[Required action] According to the forum message on charge derivation for a transition state analogue, which program should be executed to generate the QM input for the geometry optimization step and the P2N file for R.E.D.?

[Exercise passage — start]

AMBER Archive (2009)

Subject: Re: [AMBER] RED: Charge derivation of transtion state analogue

From: FyD (fyd_at_q4md-forcefieldtools.org)
Date: Sun Jul 05 2009 - 04:39:13 CDT


Dear Manoj Singh,

> I am trying to study binding properties of one substrate and
> its transition state analogue in Amber10.
>
> I derived charges of the substrate in RED-III, using its single orientation
> and single conformation.
>
> For transition state analogue I have change the bond length of partial
> breaking bonds and constraint the partial formed bond distance using
> distance based restrain, consistence to the previous quantum study for the
> reaction mechanism (method is similar to Angw. Chem. Int. Ed. Volume 45
> Issue 4 <http://www3.interscience.wiley.com/journal/112226663/issue>,
> Pages 653 - 657,
> used with other system). I ran the molecular dynamics of the this system
> to equilibrate the structure according to the new bond lengths at reaction
> center. Now, I want to fit the charges of substrate, water molecule and the
> amino acids taking part in reaction (there are two amino acid and a water
> molecule along with substrate forms the reaction center). I want to retain
> the bond lengths of partial bands during the charge fitting process.
>
> I will be very thankful if some one can guide me through this charge fitting
> process in RED-III.

You need to:
-1 define the atoms to be involved in the charge derivation process in
a PDB file (input of Ante_R.E.D.); let's called it "your complex".
-2 execute Ante_R.E.D. to generate the QM input for the geometry
optimization step & the P2N file for R.E.D.
-3 using the QM input generated by Ante_R.E.D., run the QM geometry
optimization step in a standalone approach (i.e. without R.E.D.).
-4 You check the P2N files: in particular, are the connectivities
defined as you want they reflect the molecular topology of your complex.

[Exercise passage — finish]
[Supplied data — start]

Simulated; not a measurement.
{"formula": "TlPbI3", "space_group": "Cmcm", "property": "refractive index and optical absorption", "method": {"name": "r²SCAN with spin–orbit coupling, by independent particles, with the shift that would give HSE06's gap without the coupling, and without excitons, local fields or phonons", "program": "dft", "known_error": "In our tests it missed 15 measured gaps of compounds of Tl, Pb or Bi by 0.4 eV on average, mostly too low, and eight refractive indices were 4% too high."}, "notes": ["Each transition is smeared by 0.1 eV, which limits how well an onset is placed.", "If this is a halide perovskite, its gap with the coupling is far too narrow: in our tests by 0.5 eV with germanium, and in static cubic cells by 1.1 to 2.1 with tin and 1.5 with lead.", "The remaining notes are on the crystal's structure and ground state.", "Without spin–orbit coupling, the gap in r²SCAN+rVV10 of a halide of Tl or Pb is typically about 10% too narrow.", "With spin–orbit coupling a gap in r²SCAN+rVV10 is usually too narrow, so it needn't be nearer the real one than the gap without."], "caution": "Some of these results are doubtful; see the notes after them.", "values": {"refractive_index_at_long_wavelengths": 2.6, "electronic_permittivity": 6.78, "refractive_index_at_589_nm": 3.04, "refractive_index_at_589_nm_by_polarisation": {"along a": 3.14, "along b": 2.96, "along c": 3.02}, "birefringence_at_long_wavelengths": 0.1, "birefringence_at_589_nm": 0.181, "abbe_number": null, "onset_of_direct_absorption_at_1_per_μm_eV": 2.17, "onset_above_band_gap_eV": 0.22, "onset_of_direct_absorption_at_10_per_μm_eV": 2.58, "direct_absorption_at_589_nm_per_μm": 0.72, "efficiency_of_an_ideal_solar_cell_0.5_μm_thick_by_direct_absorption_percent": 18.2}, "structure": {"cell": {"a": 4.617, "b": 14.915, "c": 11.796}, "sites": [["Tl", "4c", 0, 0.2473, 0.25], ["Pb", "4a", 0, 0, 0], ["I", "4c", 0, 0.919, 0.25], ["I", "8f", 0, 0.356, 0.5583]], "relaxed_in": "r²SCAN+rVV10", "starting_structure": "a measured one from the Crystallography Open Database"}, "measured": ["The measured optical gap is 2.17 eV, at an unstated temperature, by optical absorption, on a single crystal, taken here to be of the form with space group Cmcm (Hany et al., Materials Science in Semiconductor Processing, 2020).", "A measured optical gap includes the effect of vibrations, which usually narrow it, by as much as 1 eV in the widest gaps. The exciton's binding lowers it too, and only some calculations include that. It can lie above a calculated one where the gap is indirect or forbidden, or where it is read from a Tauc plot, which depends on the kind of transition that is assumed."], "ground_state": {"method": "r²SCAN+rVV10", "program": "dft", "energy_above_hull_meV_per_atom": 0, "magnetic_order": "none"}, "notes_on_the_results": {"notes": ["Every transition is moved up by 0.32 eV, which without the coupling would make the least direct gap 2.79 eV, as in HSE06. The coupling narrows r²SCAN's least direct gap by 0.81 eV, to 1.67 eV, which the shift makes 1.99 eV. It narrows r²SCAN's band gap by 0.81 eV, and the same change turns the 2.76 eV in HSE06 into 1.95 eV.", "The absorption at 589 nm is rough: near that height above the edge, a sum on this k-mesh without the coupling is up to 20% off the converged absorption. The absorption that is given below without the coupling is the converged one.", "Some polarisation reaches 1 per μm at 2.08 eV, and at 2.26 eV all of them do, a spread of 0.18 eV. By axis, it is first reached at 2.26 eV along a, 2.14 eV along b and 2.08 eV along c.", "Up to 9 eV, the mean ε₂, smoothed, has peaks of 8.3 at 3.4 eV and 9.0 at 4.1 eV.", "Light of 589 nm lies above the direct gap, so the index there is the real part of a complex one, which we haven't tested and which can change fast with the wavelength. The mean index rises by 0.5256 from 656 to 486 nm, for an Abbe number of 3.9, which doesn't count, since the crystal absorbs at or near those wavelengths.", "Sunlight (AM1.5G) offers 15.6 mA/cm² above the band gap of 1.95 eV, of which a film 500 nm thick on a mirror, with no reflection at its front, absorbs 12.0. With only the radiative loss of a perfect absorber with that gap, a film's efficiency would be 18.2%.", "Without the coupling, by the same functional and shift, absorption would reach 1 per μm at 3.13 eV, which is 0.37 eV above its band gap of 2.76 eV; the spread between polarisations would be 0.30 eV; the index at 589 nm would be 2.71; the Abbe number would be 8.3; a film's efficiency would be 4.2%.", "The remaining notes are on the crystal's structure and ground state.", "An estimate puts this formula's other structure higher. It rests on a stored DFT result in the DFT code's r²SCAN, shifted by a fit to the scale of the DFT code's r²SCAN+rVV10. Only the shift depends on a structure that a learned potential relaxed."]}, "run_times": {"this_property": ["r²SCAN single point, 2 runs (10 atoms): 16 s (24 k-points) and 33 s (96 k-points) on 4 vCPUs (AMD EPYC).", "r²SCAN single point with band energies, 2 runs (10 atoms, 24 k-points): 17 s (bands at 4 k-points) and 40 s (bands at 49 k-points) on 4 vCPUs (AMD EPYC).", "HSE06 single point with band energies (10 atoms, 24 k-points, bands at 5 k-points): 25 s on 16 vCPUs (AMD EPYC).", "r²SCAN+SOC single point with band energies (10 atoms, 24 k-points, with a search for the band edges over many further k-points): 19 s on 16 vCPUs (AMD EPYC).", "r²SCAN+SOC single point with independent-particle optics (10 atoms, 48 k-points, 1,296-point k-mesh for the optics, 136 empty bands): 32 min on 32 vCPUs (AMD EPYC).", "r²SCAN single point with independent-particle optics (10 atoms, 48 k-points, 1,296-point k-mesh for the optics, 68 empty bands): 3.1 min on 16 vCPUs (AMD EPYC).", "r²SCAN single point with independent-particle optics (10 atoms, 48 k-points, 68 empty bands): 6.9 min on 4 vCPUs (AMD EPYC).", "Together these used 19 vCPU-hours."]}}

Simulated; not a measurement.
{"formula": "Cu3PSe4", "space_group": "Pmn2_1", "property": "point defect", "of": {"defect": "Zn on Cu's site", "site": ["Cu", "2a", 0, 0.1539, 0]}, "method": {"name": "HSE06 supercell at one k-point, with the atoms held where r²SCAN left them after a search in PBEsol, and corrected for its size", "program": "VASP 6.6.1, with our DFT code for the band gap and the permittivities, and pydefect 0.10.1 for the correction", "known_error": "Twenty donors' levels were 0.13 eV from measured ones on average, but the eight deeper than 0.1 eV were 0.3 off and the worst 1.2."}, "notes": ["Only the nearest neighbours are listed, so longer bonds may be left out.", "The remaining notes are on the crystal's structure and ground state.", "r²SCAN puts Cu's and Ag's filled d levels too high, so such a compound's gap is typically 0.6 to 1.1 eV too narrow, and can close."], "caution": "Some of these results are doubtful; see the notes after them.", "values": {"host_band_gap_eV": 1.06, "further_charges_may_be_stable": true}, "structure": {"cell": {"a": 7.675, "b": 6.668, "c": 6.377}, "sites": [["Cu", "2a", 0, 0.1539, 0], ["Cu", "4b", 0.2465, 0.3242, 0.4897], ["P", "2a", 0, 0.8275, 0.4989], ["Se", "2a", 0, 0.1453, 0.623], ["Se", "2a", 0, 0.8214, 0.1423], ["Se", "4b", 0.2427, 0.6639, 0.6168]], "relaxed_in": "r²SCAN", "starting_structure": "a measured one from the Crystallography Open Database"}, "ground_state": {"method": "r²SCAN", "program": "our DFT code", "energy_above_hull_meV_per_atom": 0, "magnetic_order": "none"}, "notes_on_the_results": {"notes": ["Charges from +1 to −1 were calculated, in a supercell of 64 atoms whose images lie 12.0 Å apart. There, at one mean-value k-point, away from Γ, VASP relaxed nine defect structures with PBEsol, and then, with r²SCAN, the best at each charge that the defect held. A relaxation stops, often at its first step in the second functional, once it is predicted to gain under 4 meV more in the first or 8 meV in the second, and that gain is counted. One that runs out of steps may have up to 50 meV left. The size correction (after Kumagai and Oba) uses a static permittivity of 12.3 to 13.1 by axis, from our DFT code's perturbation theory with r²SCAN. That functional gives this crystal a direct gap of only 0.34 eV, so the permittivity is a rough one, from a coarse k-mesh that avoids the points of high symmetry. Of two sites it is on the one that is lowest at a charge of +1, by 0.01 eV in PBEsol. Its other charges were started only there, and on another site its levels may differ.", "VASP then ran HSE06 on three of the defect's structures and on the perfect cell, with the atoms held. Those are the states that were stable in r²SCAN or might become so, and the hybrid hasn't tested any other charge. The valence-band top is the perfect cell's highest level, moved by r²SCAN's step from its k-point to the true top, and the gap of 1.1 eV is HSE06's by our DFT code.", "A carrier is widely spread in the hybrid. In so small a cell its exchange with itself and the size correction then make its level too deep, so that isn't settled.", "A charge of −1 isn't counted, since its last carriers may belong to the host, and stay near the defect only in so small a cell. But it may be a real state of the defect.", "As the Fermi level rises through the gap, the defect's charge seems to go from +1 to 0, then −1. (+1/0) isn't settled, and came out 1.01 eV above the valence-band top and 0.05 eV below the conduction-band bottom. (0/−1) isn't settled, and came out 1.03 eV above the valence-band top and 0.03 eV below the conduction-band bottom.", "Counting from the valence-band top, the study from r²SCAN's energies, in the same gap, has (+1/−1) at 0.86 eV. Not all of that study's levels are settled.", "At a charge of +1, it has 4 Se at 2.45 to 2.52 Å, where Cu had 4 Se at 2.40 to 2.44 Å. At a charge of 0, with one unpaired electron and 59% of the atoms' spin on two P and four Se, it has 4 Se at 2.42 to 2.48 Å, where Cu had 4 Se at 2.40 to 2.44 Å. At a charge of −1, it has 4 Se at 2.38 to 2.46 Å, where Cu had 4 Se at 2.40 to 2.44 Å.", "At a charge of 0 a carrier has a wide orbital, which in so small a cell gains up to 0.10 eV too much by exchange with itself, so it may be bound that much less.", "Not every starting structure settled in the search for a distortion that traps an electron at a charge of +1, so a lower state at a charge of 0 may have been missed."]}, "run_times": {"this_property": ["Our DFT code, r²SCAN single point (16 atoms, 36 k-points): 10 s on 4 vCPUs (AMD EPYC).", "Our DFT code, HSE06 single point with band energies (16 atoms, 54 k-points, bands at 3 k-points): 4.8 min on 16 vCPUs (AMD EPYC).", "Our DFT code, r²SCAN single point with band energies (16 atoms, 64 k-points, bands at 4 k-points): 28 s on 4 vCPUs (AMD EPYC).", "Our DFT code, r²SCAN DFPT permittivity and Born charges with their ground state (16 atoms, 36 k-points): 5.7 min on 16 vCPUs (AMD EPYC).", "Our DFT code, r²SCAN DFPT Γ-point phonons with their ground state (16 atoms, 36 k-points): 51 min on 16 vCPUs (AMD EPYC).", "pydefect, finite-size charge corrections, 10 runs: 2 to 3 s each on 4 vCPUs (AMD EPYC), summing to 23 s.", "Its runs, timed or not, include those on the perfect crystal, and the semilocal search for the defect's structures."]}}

[Supplied data — finish]

[Completed task] Ante_R.E.D.